I’ve joined Heroku
I’ve joined Heroku as their Director of Security.
I started as a Heroku skeptic. The first iterations of Platform-as-a-Service left me deeply underwhelmed. “Deploying web apps is hard,” I said, “there’s no way you can just abstract it away like that.”
I was wrong. Over the last few years I’ve gone from being a Heroku skeptic, to a user, to a fan, and now — an employee. Perhaps at some later point I’ll write a bit about how my thoughts evolved, but for now I’ll leave it at this: Heroku’s vision of a world where developers are empowered to deliver apps is one I support. Strongly.
What does “Director of Security” even mean?
The web’s a scary place, and developing secure web apps is a lot harder than it needs to be. My job, in a nutshell, is to make writing secure apps easier. I’d like to do for security what Heroku already does for deployment. I want to help developers focus on delivering their apps, and free them up from worrying about all the things that might go wrong. I think we can provide some seriously great tools that’ll make everyone’s lives easier.
Obviously my primary focus is going to be on providing those tools to Heroku users, but hopefully I’ll be able to find some ways to deliver this stuff as open source, standards, and communities. If I do my job right, I should be able to help everyone developing web apps, regardless of where they run.
I have my own ideas about what this means, but I’m sure some of you do, too. If you want to give me suggestions, I’m all ears: [email protected].
What does this mean for Revsys?
As you can imagine, leaving the company I co-own was a hard decision. It’s made easier by the fact that Revsys is doing wonderfully. We’ve made some great hires over the last few years, and I’m confident that Frank, Jeff, Jacob, and Flavio — and whoever Revsys hires next! — will continue to kick some serious butt.
I’m not completely cutting ties with Revsys; I’ll be staying on in my role as co-owner. I obviously won’t have any day-to-day responsibilities, but I will be around for “moral support.”
At this point, my only worry is that Revsys will do too well in the coming years, exposing that I was dragging us down all along.
What does this mean for Django?
Not much, really. As I’ve done since the day Django became open source, I’ll continue to not allow my employer to have any control over what I do to Django.
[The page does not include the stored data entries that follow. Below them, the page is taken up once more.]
amorphous Si3N4 with surface densities of 4.3 NH2 and 4.3 NH per nm², reaction N-H* + Hf(NMe2)4 → N-Hf(NMe2)3* + HNMe2 (Hf(NMe2)4 = tetrakis(dimethylamido)hafnium) at a full inhibitor layer of trichloro(propyl)silane (bound by Si(nPr)Cl3 + H* → SiC3H7Cl2* + HCl; 2.6 per nm²), 1.16 nm² periodic slab, gas held at 10 Pa by transition-state theory on rev-vdW-DF2//r²SCAN+rVV10 (remark: not checked against measurements; an unconfirmed saddle; its edge-sharing tetrahedra may be unusually reactive; one patch of a glass that a learned potential made; the slab has a lower form; with estimated vibrations) → Arrhenius activation energy of the reaction from the adsorbed state at 250 °C 2.50 eV, log10 of the rate constant from the adsorbed state in s⁻¹ at 250 °C -15.5, log10 of the rate constant of the reverse reaction in s⁻¹ at 250 °C 8.6, log10 γ (γ = reaction probability per collision) at 250 °C -29.1
amorphous SiO2 surface with an OH density of 4.1 nm⁻², reaction O-H* + Hf(OtBu)4 → O-Hf(OtBu)3* + tBuOH (Hf(OtBu)4 = tetrakis(tert-butoxo)hafnium) at a full inhibitor layer of trimethoxy(propyl)silane (bound by Si(nPr)(OMe)3 + H* → SiC5H13O2* + CH4O; 2.8 per nm²), 1.45 nm² periodic slab, gas held at 10 Pa by transition-state theory on ωB97M-V//r²SCAN+rVV10 (remark: not checked against measurements; from a constrained structure, not a true saddle; one patch of a glass that a learned potential made; the slab has a lower form; with estimated vibrations) → Arrhenius activation energy of the reaction from the adsorbed state at 250 °C 4.22 eV, log10 of the rate constant from the adsorbed state in s⁻¹ at 250 °C -31.9, log10 γ (γ = reaction probability per collision) at 250 °C -44.1
amorphous HfO2 surface with an OH density of 6.7 nm⁻², reaction [C6H5N]H* + HfCp2Me2 → [C6H5N]Hf(C5H5)2Me* + CH4 (HfCp2Me2 = bis(cyclopentadienyl)dimethylhafnium) at a full inhibitor layer of aniline (bound by aniline + OH* → C6H6N* + H2O; 4.2 per nm²), less one molecule per cell,, 1.19 nm² periodic slab, gas held at 10 Pa by transition-state theory on optB88-vdW//r²SCAN+rVV10 (remark: not checked against measurements; one patch of a glass that a learned potential made; with estimated vibrations) → Arrhenius activation energy of the reaction from the adsorbed state at 250 °C 1.65 eV, log10 of the rate constant from the adsorbed state in s⁻¹ at 250 °C -5.0, log10 of the rate constant of the reverse reaction in s⁻¹ at 250 °C 0.6, log10 γ (γ = reaction probability per collision) at 250 °C -14.6
amorphous Al2O3 with 7.2 OH per nm², reaction O-H* + MoO2Br2 → O-MoO2Br* + HBr at a full inhibitor layer of acetic acid (bound by AcOH + OH* → C2H3O2* + H2O; 5.4 per nm²), 1.11 nm² cell, gas at 10 Pa by transition-state theory on ωB97M-V//r²SCAN+rVV10 (remark: not checked against measurements; one patch of a glass that a learned potential made; the reference layer relaxed to a lower form; the slab has a lower form; with estimated vibrations) → Arrhenius activation energy of the reaction from the adsorbed state at 400 °C 1.98 eV, log10 of the rate constant from the adsorbed state in s⁻¹ at 400 °C -1.6, log10 γ (γ = reaction probability per collision) at 400 °C -11.4
clean W(110), reaction Mo(PhEt)2 → C16H19Mo* + H* (by C-H scission; Mo(PhEt)2 = bis(ethylbenzene)molybdenum) at a full inhibitor layer of trimethoxy(propyl)silane (bound by Si(nPr)(OMe)3 → SiC5H13O2* + CH2O* + ½ H2; 2.0 per nm²), 1.48 nm² periodic slab, gas held at 10 Pa by transition-state theory on rev-vdW-DF2//r²SCAN+rVV10 (remark: not checked against measurements; the inhibitors move aside, over an unknown barrier; with estimated vibrations) → Arrhenius activation energy of the reaction from the adsorbed state at 250 °C 2.03 eV, log10 of the rate constant from the adsorbed state in s⁻¹ at 250 °C -7.9, log10 of the rate constant of the reverse reaction in s⁻¹ at 250 °C 7.6, log10 γ (γ = reaction probability per collision) at 250 °C -20.1
Ru(0001)-(2×2)-O (0.25 ML, hcp sites), reaction Ru(dmbd)(CO)3 → Ru(dmbd)(CO)2* + CO* (Ru(dmbd)(CO)3 = tricarbonyl(2,3-dimethylbutadiene)ruthenium), 1.01 nm² periodic slab, gas held at 10 Pa by transition-state theory on optB88-vdW//r²SCAN+rVV10 (remark: r2SCAN+rVV10 missed its lab check on sticking probabilities) → Arrhenius activation energy of the reaction from the adsorbed state at 250 °C 0.28 eV, log10 of the rate constant from the adsorbed state in s⁻¹ at 250 °C 10.4, log10 of the rate constant of the reverse reaction in s⁻¹ at 250 °C 7.4, log10 of the forward turnover frequency in s⁻¹ at 250 °C, neglecting the reverse reaction 4.1
clean Mo(110), reaction Mo(NtBu)2(NMe2)2 → Mo(NtBu)(NMe2)2* + NtBu* (Mo(NtBu)2(NMe2)2 = bis(tert-butylimido)bis(dimethylamido)molybdenum) at a full inhibitor layer of acetic acid (bound by AcOH → C2H3O* + O* + ½ H2; 3.9 per nm²), less one molecule per cell,, 1.54 nm² periodic slab, gas held at 10 Pa by transition-state theory on optB88-vdW//r²SCAN+rVV10 (remark: not checked against measurements; from a constrained structure, not a true saddle; the inhibitors move aside, over an unknown barrier; with estimated vibrations) → Arrhenius activation energy of the reaction from the adsorbed state at 250 °C 1.76 eV, log10 of the rate constant from the adsorbed state in s⁻¹ at 250 °C -7.4, log10 of the rate constant of the reverse reaction in s⁻¹ at 250 °C -5.3, log10 γ (γ = reaction probability per collision) at 250 °C -14.3
clean Cu(111), reaction HfCl4 → HfCl3* + Cl* at a full inhibitor layer of 1,2,4-triazole (bound by triazole → C2H2N3* + ½ H2; 5.4 per nm²), 1.48 nm² periodic slab, gas held at 10 Pa by transition-state theory on optB88-vdW//r²SCAN+rVV10 (remark: not checked against measurements; from a constrained structure, not a true saddle; the inhibitors move aside, over an unknown barrier; with estimated vibrations) → Arrhenius activation energy of the reaction from the adsorbed state at 250 °C 0.47 eV, log10 of the rate constant from the adsorbed state in s⁻¹ at 250 °C 8.6, log10 of the rate constant of the reverse reaction in s⁻¹ at 250 °C 7.0, log10 of the forward turnover frequency in s⁻¹ at 250 °C, neglecting the reverse reaction 4.1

Of course, the opposite isn’t true. I’m not just going to “let” the Django community influence my work at Heroku; I’m counting on it! All the skills that got me this job are ones I’ve learned from the Django community. I plan to keep listening and learning from the community; I hope to let your priorities influence mine. In other words, I’m now your man on the inside.
One of the very first things that impressed me about Heroku was its willingness to listen to and be influenced by the open source communities that drive the apps people run here. They’ve been listening to what the Python and Django communities need for quite some time, so that’s a trend that’ll continue (and accelerate) with me here now.
I’ll probably even get a smidgen of work time to work on Django. Sweet.
Doesn’t this mean you have to learn Ruby?
Believe it or not, I already know some Ruby. I even kinda like it. Don’t tell anyone, okay?
But seriously: Heroku’s as much of a polyglot on the inside as they are from the outside. Heroku uses Heroku to build Heroku, so since Heroku supports basically anything, Heroku’s implemented using basically everything. Heroku has a culture of small apps, implemented in many languages, knit together with APIs. When you deploy, your app touches bits written in Python, Ruby, Bash, Erlang, Go, and probably a few others I haven’t discovered yet.I’m a bit of a language nerd, so I’m kinda excited about getting to learn about and play with so many different cool things.
Though of course when it’s my choice, I’ll still use Python.
Are you moving?
Nope, I’ll be working remotely. I’m staying in Lawrence so I can keep playing with tractors and chainsaws.